Saturday, 4 September 2010

Wittgenstein - and Lonergan

This is another old draft blog entry for what it is worth. (I still intending having the paper mentioned published in Divyadaan: Journal of Philosophy and Religion):
Yesterday I digitalized an old paper of mine on Wittgenstein's Private Language Argument. his is a paper prepared in November 1980 during the second year of the Master’s degree course in Philosophy at Jnana Deepa Vidyapeeth, Pune, under the guidance of Dr Lisbert D’Souza, SJ. I publish it here without significant changes - quite conscious of the fact that Wittgenstein scholarship has probably made large strides in the intervening space of 29 years – because I find it still provides a rather nuanced interpretation of Wittgenstein, and in the hope that it might be a small step towards dialectic and dialogue between Wittgenstein and Lonergan.

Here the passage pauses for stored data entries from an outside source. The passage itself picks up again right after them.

Relaxed structures: I4/mmm In(110) on P63/m LaBr3(10-10)

10 cells of In(110) on 3 of LaBr3(10-10), with [1-10] along [1-213]; the film is strained by +0.2% and −2.4% in the plane and +2.7% along its normal. The learned potential PET-MAD placed the film on the substrate, for up to three pairs of terminations. DFT then relaxed up to 6 Å on each side of the interface, with the rest of the substrate held and the rest of the film rigid, and the same atoms of each slab alone.

The interface (Br54In50La18), relaxed in r2SCAN+rVV10:
122
Lattice="4.5152 7.973 0 -9.0303 7.973 0 0 0 44.8" pbc="T T F"
Br -3.385 4.936 6.632
Br 1.13 4.936 6.632
Br -3.385 12.909 6.632
Br -7.9 9.798 8.099
Br -3.385 9.798 8.099
Br 1.13 9.798 8.099
La -1.125 4.005 8.413
La -5.64 11.977 8.413
La -1.125 11.977 8.413
Br -5.64 7.08 8.708
Br -1.125 7.08 8.708
Br 3.391 7.08 8.708
Br -3.386 4.815 10.369
Br 1.129 4.815 10.369
Br -3.386 12.788 10.369
La -7.902 7.946 10.648
La -3.387 7.946 10.648
La 1.128 7.946 10.648
Br -1.13 2.066 10.887
Br -5.645 10.039 10.887
Br -1.13 10.039 10.887
Br -5.644 6.712 12.356
Br -1.129 6.712 12.356
Br 3.386 6.712 12.356
Br -7.901 9.234 13.546
Br -3.386 9.234 13.546
Br 1.129 9.234 13.546
Br -3.386 5.865 15.014
Br 1.129 5.865 15.014
Br -3.386 13.838 15.014
La -5.644 7.973 15.253
La -1.129 7.973 15.253
La 3.386 7.973 15.253
Br -1.129 3.139 15.609
Br -5.644 11.113 15.609
Br -1.129 11.113 15.609
Br -7.901 8.82 17.198
Br -3.386 8.82 17.198
Br 1.129 8.82 17.198
La -3.386 3.986 17.554
La 1.129 3.986 17.554
La -3.386 11.96 17.554
Br -5.644 6.095 17.794
Br -1.129 6.095 17.794
Br 3.386 6.095 17.794
Br -1.129 2.725 19.261
Br -5.644 10.698 19.261
Br -1.129 10.698 19.261
Br -3.386 5.248 20.451
Br 1.129 5.248 20.451
Br -3.386 13.221 20.451
Br -7.898 9.89 21.912
Br -3.391 9.891 21.907
Br 1.132 9.889 21.919
La -1.126 4.024 22.169
La -5.648 11.997 22.17
La -1.127 11.99 22.167
Br -5.646 7.162 22.375
Br -1.121 7.17 22.387
Br 3.382 7.166 22.392
Br -3.381 4.87 24.089
Br 1.13 4.879 24.104
Br -3.391 12.841 24.096
La -7.898 7.967 24.336
La -3.386 7.979 24.33
La 1.128 7.991 24.37
Br -1.116 2.161 24.751
Br -5.647 10.123 24.764
Br -1.135 10.141 24.756
Br -5.628 6.878 26.027
Br -1.15 6.917 26.041
Br 3.396 6.913 26.053
In -0.45 2.382 28.849
In -4.536 4.645 28.808
In -2.283 9.057 28.84
In 0.944 9.496 28.751
In -6.322 11.324 28.818
In -3.221 12.18 28.757
In 1.475 6.347 29.001
In -8.287 7.35 29.035
In -1.503 5.401 29.097
In -5.308 8.298 29.123
In -6.403 6.044 31.24
In -3.401 6.84 31.205
In -0.399 7.648 31.226
In 2.95 8.357 31.17
In -1.125 10.836 31.249
In -5.237 13.311 31.171
In -2.576 3.435 31.276
In 0.608 4.393 31.313
In -7.397 9.334 31.316
In -4.208 10.26 31.292
In -1.935 2.106 33.906
In 1.225 2.903 33.906
In -2.838 5.295 33.906
In 0.322 6.092 33.906
In 3.483 6.889 33.906
In -6.902 7.687 33.906
In -3.741 8.484 33.906
In -0.581 9.281 33.906
In -4.644 11.673 33.906
In -1.484 12.47 33.906
In 0.097 0.902 36.266
In -0.806 4.091 36.266
In 2.355 4.889 36.266
In -4.87 6.483 36.266
In -1.709 7.281 36.266
In 1.452 8.078 36.266
In -5.772 9.672 36.266
In -2.612 10.47 36.266
In 0.549 11.267 36.266
In -3.515 13.659 36.266
In -1.935 2.104 38.647
In 1.226 2.901 38.647
In -2.838 5.293 38.647
In 0.323 6.09 38.647
In 3.483 6.888 38.647
In -6.902 7.685 38.647
In -3.741 8.482 38.647
In -0.58 9.279 38.647
In -4.644 11.671 38.647
In -1.483 12.469 38.647

The strained slab of I4/mmm In(110) alone (In50), relaxed in r2SCAN+rVV10:
50
Lattice="4.5152 7.973 0 -9.0303 7.973 0 0 0 23.04" pbc="T T F"
In -0.536 2.442 6.682
In -4.599 4.833 6.682
In -1.439 5.631 6.682
In 1.722 6.428 6.682
In -5.502 8.023 6.682
In -2.342 8.82 6.682
In 0.819 9.617 6.682
In -6.405 11.212 6.682
In -3.245 12.009 6.682
In -4.148 15.198 6.682
In -2.567 3.636 9.062
In 0.594 4.433 9.062
In -6.631 6.028 9.062
In -3.47 6.825 9.062
In -0.31 7.623 9.062
In 2.851 8.42 9.062
In -7.534 9.217 9.062
In -4.373 10.014 9.062
In -1.212 10.812 9.062
In -5.276 13.204 9.062
In -0.535 2.442 11.52
In -4.599 4.833 11.52
In -1.438 5.631 11.52
In 1.723 6.428 11.52
In -5.502 8.023 11.52
In -2.341 8.82 11.52
In 0.819 9.617 11.52
In -6.405 11.212 11.52
In -3.244 12.009 11.52
In -4.147 15.198 11.52
In -2.566 3.63 13.881
In 0.595 4.427 13.881
In -6.63 6.022 13.881
In -3.469 6.819 13.881
In -0.308 7.617 13.881
In 2.852 8.414 13.881
In -7.533 9.211 13.881
In -4.372 10.008 13.881
In -1.212 10.806 13.881
In -5.275 13.198 13.881
In -0.535 2.44 16.261
In -4.598 4.832 16.261
In -1.437 5.629 16.261
In 1.723 6.426 16.261
In -5.501 8.021 16.261
In -2.34 8.818 16.261
In 0.82 9.616 16.261
In -6.404 11.21 16.261
In -3.244 12.007 16.261
In -4.147 15.197 16.261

Scholars will know that Lonergan dedicates a section of his chapter on Dialectic in his Method in Theology (Toronto: University of Toronto Press, 1990, 253-257) to Wittgenstein (section 7: The Dialectic of Methods: Part One), insisting rather strongly on mental acts and on the essentially private character of language in its origins. Lonergan, however, was no Wittgenstein scholar; he was reacting, as is evident also from the text itself, to questions posed him by Edward MacKinnon during one of his institutes on method in theology (see Transcendental Philosophy and the Study of Religion, Boston, 1968); so, despite the strong language he uses, the relationship between Wittgenstein and Lonergan still remains, to my mind, an open question.